Not surprisingly, all trial types (memory judgments, vowel/consonant judgments, and red/green judgments) were harder when subjects were remembering 8 letters as opposed to 2 (as reflected in both reaction times and, to a lesser extent, accuracy). Paradoxically, it took subjects longer to switch from the primary to the secondary task if the colored letter was part of the studied list, and this difference increased with the number of items that had been studied. Likewise, it took subjects longer to switch back to the primary task if the next stimulus was a member of the studied list, and this difference also increased with memory load. The authors suggest that subjects may have suppressed these memorized items in order to perform the secondary task.

In a second experiment, Hester & Garavan had subjects study lists of 1, 3 or 5 items, and then presented them with a series of letters which may or may not have been members of that studied set. Subjects were required to give a response for each stimulus that was not a member of the studied list (which was the case for over 90% of the trials); however, for presented items that had been studied, subjects were required to withhold a response. As in the previous experiment, accuracy decreased as memory load increased. However, the reaction time on incorrect trials (where subjects should have withheld response) was much faster than that on correct trials.

A third experiment differed from the second only insofar as subjects were also required to withold a response to any item that had also been presented on the previous trial. As in previous experiments, accuracy decreased as memory load increased - but this time, only for items that had been maintained in memory. In other words, performance on the "repeat" items was unaffected by memory load.

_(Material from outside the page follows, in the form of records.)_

{"compound": "Mo", "space_group": "Im-3m", "system": "Al-C pair (Al on Mo's site and interstitial C), 108-site supercell, 2.22 Å apart, sharing 4 host neighbours, C beside 5 Mo", "method": "RPBE on rescaled r2SCAN geometries", "remark": "not checked against measurements; the interaction reaches far, so further shells and periodic images may matter", "binding energy (positive if they attract) [eV]": -0.293}
{"compound": "single Rh atom on unsupported 1H-phase WS2 monolayer with one substitutional O at an upper-face S site", "method": "r2SCAN+rVV10", "remark": "this method missed its lab check", "binding energy (at its deepest site, against the free atom, positive if bound) [eV]": 2.68, "energy relative to the free atom (at the transition state for passing through) [eV]": 2.14, "energy relative to bulk Rh (at its deepest site) [eV]": 3.11, "energy relative to bulk Rh (at the transition state for passing through) [eV]": 7.92, "energy relative to an adatom on the pristine sheet (at its deepest site) [eV]": 0.00, "energy relative to an adatom on the pristine sheet (at the transition state for passing through) [eV]": 4.81}
{"compound": "single Co atom on suspended single-layer 1T-SnS2 with one V_S in the top face", "method": "r2SCAN+rVV10", "remark": "this method missed its lab check", "binding energy (at its deepest site, against the free atom, positive if bound) [eV]": 4.88, "energy relative to the free atom (at the transition state for passing through) [eV]": -2.59, "energy relative to bulk Co (at its deepest site) [eV]": 0.02, "energy relative to bulk Co (at the transition state for passing through) [eV]": 2.30, "energy relative to an adatom on the pristine sheet (at its deepest site) [eV]": -0.90, "energy relative to an adatom on the pristine sheet (at the transition state for passing through) [eV]": 1.38}
{"compound": "one Co atom on a perfect, vacancy-free 1H-NbS2 ML sheet (freestanding)", "method": "r2SCAN+rVV10 on rev-vdW-DF2 geometries", "remark": "this method missed its lab check; noisy, as this method makes the sheet falsely magnetic", "binding energy (at its deepest site, against the free atom, positive if bound) [eV]": 3.96, "energy relative to the free atom (at the transition state for passing through) [eV]": -1.51}
{"compound": "one Ti atom on a perfect, vacancy-free 1H-MoTe2 ML sheet (freestanding)", "method": "HSE06+rVV10 on r2SCAN+rVV10 geometries", "remark": "the same calculation in r2SCAN+rVV10 missed its lab check", "binding energy (at its deepest site, against the free atom, positive if bound) [eV]": 4.58, "energy relative to the free atom (at the transition state for passing through) [eV]": -0.97}
{"compound": "Cu", "space_group": "Fm-3m, No. 225", "system": "pair of substitutional silver (replacing copper) and interstitial nitrogen atoms, cell with 108 lattice sites, defect–defect distance 4.03 Å, 1 bridging host atom, N 6-fold coordinated to Cu", "method": "RPBE on rescaled r2SCAN geometries", "remark": "not checked against measurements", "binding energy (positive if they attract) [eV]": 0.012}
{"compound": "one Ag atom on a perfect, vacancy-free 1H-MoSe2 ML sheet (freestanding)", "method": "HSE06+rVV10 on r2SCAN+rVV10 geometries", "remark": "the same calculation in r2SCAN+rVV10 missed its lab check", "binding energy (at its deepest site, against the free atom, positive if bound) [eV]": 0.73, "energy relative to the free atom (at the transition state for passing through) [eV]": 3.04}
{"compound": "lone Ti atom on free-standing graphene with a divacancy edge-decorated by one H per rim atom (4 rim atoms)", "method": "r2SCAN+rVV10", "remark": "this method missed its lab check", "binding energy (at its deepest site, against the free atom, positive if bound) [eV]": 2.44, "energy relative to the free atom (at the transition state for passing through) [eV]": -1.99, "energy relative to bulk Ti (at its deepest site) [eV]": 2.43, "energy relative to bulk Ti (at the transition state for passing through) [eV]": 2.89, "energy relative to an adatom on the pristine sheet (at its deepest site) [eV]": -0.94, "energy relative to an adatom on the pristine sheet (at the transition state for passing through) [eV]": -0.49}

In summary, Hester & Garavan found that it takes longer to switch away from, and to switch back to, items that are maintained in memory for another task, and that this problem is exacerbated by increasing the number of items maintained in memory. Likewise, they showed that this same trend applies to inhibitory control, in that it is generally more difficult to inhibit responding to items maintained in memory than to other stimuli, and that this is even more the case for high memory loads. This work suggests that working memory and executive control can interact in the sense that it is more difficult to control competing responses with WM load (and particularly responses that are related to items maintained in WM). Additionally, both these problems are made substantially worse by increasing the number of items maintained in WM.